Incidentally, I have avoided the use of list as an identifier, since it's a Python keyword.

Bill Bell
  • 21,021
  • 5
  • 43
  • 58
1

I am a huge fan of itertools.groupby, and here is an unconventional way to use it to find your groups of bank lines:

from itertools import groupby

is_header = lambda s: "ALL Banks Report" in s

lines = sample.splitlines()

# call groupby to group lines by whether or not the line is a header or not
group_iter = groupby(lines, key=is_header)
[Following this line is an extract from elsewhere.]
Simulation summary

When AuCuSe (P21) (NSP calculation) is calculated with r2SCAN+rVV10, the formation energy is -0.05 eV/atom.

When O4SnTa (I-42m) is calculated with r2SCAN+rVV10, the formation energy is -2.41 eV/atom.

We ran DFT-r2SCAN on Sr7Sc2Hf4V2As2O17 (I4/mmm) and found that its formation energy is -3.18 eV/atom.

# skip over leading group of non-header lines if the first line is not a header
if not is_header(lines[0]):
    next(group_iter)

groups = []
while True:
    head_lines = next(group_iter, None)

    # no more lines? we're done
    if head_lines is None:
        break

    # extract header lines, which is required before trying to advance the groupby iter
    head_lines = list(head_lines[1])

    # if there were multiple header lines in a row, with no bodies, create group items for them
    while len(head_lines) > 1:
        groups.append([head_lines.pop(0)])

    # get next set of lines which are NOT header lines
    body_lines = next(group_iter, (None, []))

    # extract body lines, which is required before trying to advance the groupby iter
    body_lines = list(body_lines[1])

    # we've found a head line and a body, save it as a single list
    groups.append(head_lines + body_lines)

# what did we get?
for group in groups:
    print('--------------')
    print('\n'.join(group))
    print('')

With your data set gives:

--------------
2018 Jan 31  16:44:53.050 ALL Banks Report SBI
name id ID = 0,  ID = 58
    Freq = 180

    conserved NEXT:
      message c1 : ABC1 : 
          {
            XYZ2
           }

--------------
2018 Jan 31  16:44:43.050 ALL Banks Report HDFC
conserved LATE:

World ::= 
{
  Asia c1 : EastAsia : 
      {
        India
       }
}
PaulMcG
  • 62,419
  • 16
  • 94
  • 130